## Problem details:
Using the text on polarization, answer these in short form.
(a) Which wave characteristic of light gives polarizing sunglasses their ability to cut glare?
(b) Which part of the figure was taken with a polarizing filter?
(c) On what two surfaces are polarizing sunglasses said to be particularly useful?

Explain the change in intensity as polarized light passes
through a polarizing filter
Calculate the effect of polarization by reflection and
Brewster’s angle
Describe the effect of polarization by scattering
Explain the use of polarizing materials in devices such as
LCDs
Polarizing sunglasses are familiar to most of us. They have a
special ability to cut the glare of light reflected from water or
glass (Figure \(\PageIndex{1}\)). They have this ability because of
a wave characteristic of light called polarization. What is
polarization? How is it produced? What are some of its uses? The
answers to these questions are related to the wave character of
light.
Figure \(\PageIndex{1}\): These two photographs of a
river show the effect of a polarizing filter in reducing glare in
light reflected from the surface of water. Part (b) of this figure
was taken with a polarizing filter and part (a) was not. As a
result, the reflection of clouds and sky observed in part (a) is
not observed in part (b). Polarizing sunglasses are particularly
useful on snow and water. (credit a and credit b: modifications of
work by “Amithshs”/Wikimedia Commons)

## Record extracts:
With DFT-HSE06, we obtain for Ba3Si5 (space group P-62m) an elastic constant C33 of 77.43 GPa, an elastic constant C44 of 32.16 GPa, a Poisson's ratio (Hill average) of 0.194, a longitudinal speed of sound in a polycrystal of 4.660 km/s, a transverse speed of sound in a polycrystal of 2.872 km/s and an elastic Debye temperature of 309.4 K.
...
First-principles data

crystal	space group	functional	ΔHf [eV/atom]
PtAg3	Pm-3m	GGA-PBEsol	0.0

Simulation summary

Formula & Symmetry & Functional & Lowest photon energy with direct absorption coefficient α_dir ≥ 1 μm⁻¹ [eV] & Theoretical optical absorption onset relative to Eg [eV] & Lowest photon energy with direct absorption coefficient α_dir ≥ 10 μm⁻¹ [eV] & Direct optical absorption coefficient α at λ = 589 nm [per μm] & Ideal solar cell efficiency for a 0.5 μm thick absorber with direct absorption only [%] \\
--
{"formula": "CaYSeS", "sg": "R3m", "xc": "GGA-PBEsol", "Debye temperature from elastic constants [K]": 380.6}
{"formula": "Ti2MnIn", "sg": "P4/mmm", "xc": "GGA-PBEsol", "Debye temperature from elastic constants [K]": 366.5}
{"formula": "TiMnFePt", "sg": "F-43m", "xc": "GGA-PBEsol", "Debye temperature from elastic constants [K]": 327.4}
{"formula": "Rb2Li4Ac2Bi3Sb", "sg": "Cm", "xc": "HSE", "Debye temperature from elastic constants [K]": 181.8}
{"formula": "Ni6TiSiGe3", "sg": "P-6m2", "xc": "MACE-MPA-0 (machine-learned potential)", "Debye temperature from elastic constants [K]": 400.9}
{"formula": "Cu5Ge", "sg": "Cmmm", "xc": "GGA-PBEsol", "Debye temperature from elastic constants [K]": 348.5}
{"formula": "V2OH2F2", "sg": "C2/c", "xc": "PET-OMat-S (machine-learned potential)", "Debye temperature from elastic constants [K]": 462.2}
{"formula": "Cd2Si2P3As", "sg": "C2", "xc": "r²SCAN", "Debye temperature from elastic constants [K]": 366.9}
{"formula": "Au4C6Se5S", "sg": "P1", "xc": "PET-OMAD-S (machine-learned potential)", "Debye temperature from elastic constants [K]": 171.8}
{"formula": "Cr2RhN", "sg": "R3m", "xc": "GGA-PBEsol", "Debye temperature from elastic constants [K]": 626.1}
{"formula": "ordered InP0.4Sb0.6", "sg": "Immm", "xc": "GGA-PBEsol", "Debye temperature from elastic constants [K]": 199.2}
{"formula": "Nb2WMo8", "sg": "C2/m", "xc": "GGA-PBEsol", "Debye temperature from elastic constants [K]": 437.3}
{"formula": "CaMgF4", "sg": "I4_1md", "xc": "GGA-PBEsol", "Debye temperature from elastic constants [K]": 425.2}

## Exercise response:
(a) Polarization
(b) Part (b)
(c) Snow and water